Morbo said:
and I suppose, Cbus can do the same as the apple stuff?
No, not really. Cbus and Apple Homekit are solving different problems. Clipsal wants to replace traditional home wiring with a network bus. It's similar to what car manufacturers did in the 1980s when they replaced wiring looms with smarter networks such as CAN Bus. Instead of running a wire from the car battery to a switch on your dashboard, and then from the switch to the headlights, they instead wired the switch and the battery and the headlights to a CAN bus controller. Not only did this reduce the weight of the wiring loom, it also allowed new features, e.g. the controller knows when a headlight has blown, or it can control the headlights independently of the switch. A modern car uses CAN bus to integrate dozens of systems including lighting, locks, stereo, heating, seats, mirrors, etc.
Cbus is trying to do the same thing for houses. Clipsal created a network bus to replace traditional home wiring. Clipsal sells some Cbus devices such as switches and motors, and a couple of vendors like Brivis sell Cbus enabled thermostats and the like, but overall Cbus hasn't done well. Unfortunately the Australian market is too small to attract big vendors. I also believe low-power wireless networks such as Zigbee are a better choice for the home. I don't hold much hope for the future of Cbus.

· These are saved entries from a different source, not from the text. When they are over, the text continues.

Surrogate-model predictions

| Compound | Symmetry | Case | Theory | Remark | Result |
|---|---|---|---|---|---|
| alpha-quartz silica | P3_221 | hydrogen interstitial complexed with yttrium substituting for silicon | ML-predicted HSE06 | - | E_b ((Y_{Si}-H_{i})^{•} from Y_{Si}^{×} + H_{i}^{•}, positive means attraction) 1.35 eV |
| wurtzite GaN | P63mc | Cl on N's site next to Si on Ga's site | surrogate HSE06 | - | E_b ((Cl_{N}-Si_{Ga})^{•••} from Cl_{N}^{••} + Si_{Ga}^{•}, positive means attraction) -1.36 eV |
| diamond-cubic carbon | - | diffusion of the Re_{C}-V_{C} complex, 1- charge state | estimated HSE06 | - | migration barrier 7.63 eV |
| tetragonal germanium dioxide | - | germanium-site vacancy complexed with iron substituting for germanium | ML-estimated HSE06 | - | E_b ((Fe_{Ge}-V_{Ge})^{••} from Fe_{Ge}^{••} + V_{Ge}^{×}, positive means attraction) 0.99 eV |
| hafnium oxide | Pca2_1 | silicon substituting for oxygen complexed with aluminum substituting for hafnium | surrogate HSE06 | - | E_b (neutral defects, positive means attraction) 3.59 eV |
| 3C-SiC | F-43m | interstitial H next to interstitial Na | surrogate HSE06 | - | E_b ((H_{i}-Na_{i})^{×} from H_{i}′ + Na_{i}^{•}, positive means attraction) 0.89 eV |
| wurtzite AlN | P63mc | O on N's site next to Sr on Al's site | ML-HSE06 | - | E_b ((O_{N}-Sr_{Al})^{••} from O_{N}^{•} + Sr_{Al}^{•}, positive means attraction) 0.56 eV |
| zinc oxide | - | nitrogen interstitial complexed with phosphorus substituting for oxygen | ML-predicted HSE06 | shallow levels aren't counted | E(+2/+1) - E_VBM 1.09 eV |
| c-boron nitride | - | nickel interstitial complexed with phosphorus substituting for boron | ML-estimated HSE06 | shallow levels aren't counted | E(+3/+2) - E_VBM 1.05 eV |
| silicon | - | vanadium interstitial complexed with a phosphorus substitutional | ML-predicted HSE06 | shallow levels aren't counted | E(+1/0) - E_VBM 0.82 eV |
| θ-alumina | C2/m | fluorine interstitial complexed with lanthanum substituting for aluminum | ML-predicted HSE06 | shallow levels aren't counted | E(0/-1) - E_VBM 1.62 eV |
| C-type yttrium oxide | - | tellurium substituting for oxygen complexed with gallium substituting for oxygen | ML-HSE06 | - | E_b ((Ga_{O}-Te_{O})^{•••••} from Ga_{O}^{•••••} + Te_{O}^{×}, positive means attraction) 1.49 eV |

Machine-learning estimates, not calculations

rutile GeO2 in P4_2/mnm, No. 136, Zr_Ge-Ca_Ge associate / estimated HSE06 (remark: shallow levels aren't counted) / (+/2+) charge transition level below the CBM: 3.71 eV
rock-salt MgO, H_i-C_i associate / surrogate HSE06 (remark: shallow levels aren't counted) / (2+/3+) charge transition level below the CBM: 4.55 eV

In place of calculations or measurements, all entries below give a machine-learned model's estimate of what the named method would yield. Some random noise has been added.

Method: ML-r2SCAN+rVV10; property: separation energy per unit area (after relaxation, impurity kept on the side that minimizes the energy); structure: a layer of Mo (110) on a substrate of C-terminated W$_2$C (110) with carbon at an areal density of 3.8 nm^-2 sandwiched between them (remark: this method has passed no lab check, and failed one on pairs that react); value: 3.8 J m⁻².
In this work, the relaxed separation work for Ta (110)/MgO (110) with 9.2e14 atoms/cm² of nitrogen between film and substrate (remark: this method failed a lab check: a work of adhesion's change between two substrates) at the ML-r2SCAN+rVV10 level is 1.76 J m⁻².
Using ML-DFT-HSE06, we find that the binding energy (positive if they attract) (between neutral defects) for a vacancy of P next to Te on P's site in zinc-blende GaP (F-43m) is 1.3 eV.
Density functional theory with ML-DFT-r2SCAN puts the interfacial work of separation (both surfaces relaxed, impurity retained by the one that binds it more strongly) for Os (0001) in contact with Pt-terminated PtCoO$_2$ (0001) across an interface containing 8.3 phosphorus atoms per square nanometre (remark: not checked against measurements) at 3.2 J m⁻².

Approximate values: calculated results with some random noise added.

With approximate HSE, the binding energy E_b (positive = bound) for neutral pair from neutral constituents for a complex of scandium at the magnesium position and lithium at the magnesium position in magnesia is about 6.38 eV.
For Zn on Cu's site next to Zn on Cu's site in Cu2O (Pn-3m), we find the approximate HSE binding energy E_b (positive = bound) for neutral pair from neutral constituents to be 0.85 eV.
Within the approximate HSE approximation, the binding energy E_b (positive = bound) for neutral pair from neutral constituents for a complex of oxygen at the nitrogen position and magnesium at the aluminum position in aluminium nitride takes the value about 6.0 eV.
Question: For a complex of hydrogen in an interstitial position and silver at the zinc position in zinc-blende ZnS, what is the binding energy E_b (positive = bound) for neutral pair from neutral constituents in approximate HSE? Answer: 2.8 eV.
In the approximate HSE description of Al on Zr's site next to Sc on Zr's site in monoclinic ZrO2 (P21/c) (remark: the host may rearrange around Al_Zr–Sc_Zr(0)), the binding energy E_b (positive = bound) for neutral pair from neutral constituents is 0.8 eV.
Approximate HSE predicts the binding energy E_b (positive = bound) for neutral pair from neutral constituents for a complex of vanadium at the silicon position and a carbon-on-silicon antisite in 4H-carborundum (P6_3mc) to be about 0.60 eV.
For a complex of substitutional boron and substitutional arsenic in elemental silicon, we find the approximate HSE binding energy E_b (positive = bound) for neutral pair from neutral constituents to be 1.53 eV.
Applied to a complex of silicon at the germanium position and aluminum at the germanium position in alpha-quartz germanium oxide, approximate HSE gives the binding energy E_b (positive = bound) for neutral pair from neutral constituents as about 0.70 eV.
According to approximate HSE, the binding energy E_b (positive = bound) for neutral pair from neutral constituents for a complex of selenium at the arsenic position and copper at the gallium position in gallium(III) arsenide equals about 2.04 eV.
The entry for Al on Ge's site next to N on Ge's site in diamond-cubic Ge (Fd-3m) records the approximate HSE binding energy E_b (positive = bound) for neutral pair from neutral constituents as about 1.63 eV.
In approximate HSE, the binding energy E_b (positive = bound) for neutral pair from neutral constituents associated with a complex of hydrogen in an interstitial position and nitrogen at the selenium position in 2H-tungsten(IV) selenide (P6_3/mmc) is about 3.11 eV.
The table lists the approximate HSE binding energy E_b (positive = bound) for neutral pair from neutral constituents for a complex of fluorine in an interstitial position and niobium at the hafnium position in baddeleyite-type hafnium dioxide (remark: Nb_Hf–F_i can rearrange into a lower defect; the host may rearrange around F_i(0); F_i can rearrange into a lower defect) as about 3.1 eV.
Approximate HSE | Ca on Zr's site next to Ta on Zr's site in monoclinic ZrO2 (P21/c) (remark: the host may rearrange around Ca_Zr(0)) | binding energy E_b (positive = bound) for neutral pair from neutral constituents | 4.0 eV
The approximate HSE functional places the binding energy E_b (positive = bound) for neutral pair from neutral constituents for a complex of nitrogen at the carbon position and beryllium at the silicon position in 4H-carborundum at about 3.7 eV.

Apple isn't building a new network. Instead they're offering a software "framework" for home devices. Apple's goal is a standard user interface, standard developer interface, and an integrated end-user experience. Apple is initially supporting wireless networks - WiFi, Zigbee and Bluetooth - and obviously bridges into those networks (e.g. Ethernet to WiFi). Apple Homekit is both hardware and network agnostic, which is almost the exact opposite of Clipsal's Cbus.
But Apple Homekit is nascent. I'm taking a wait-and-see approach.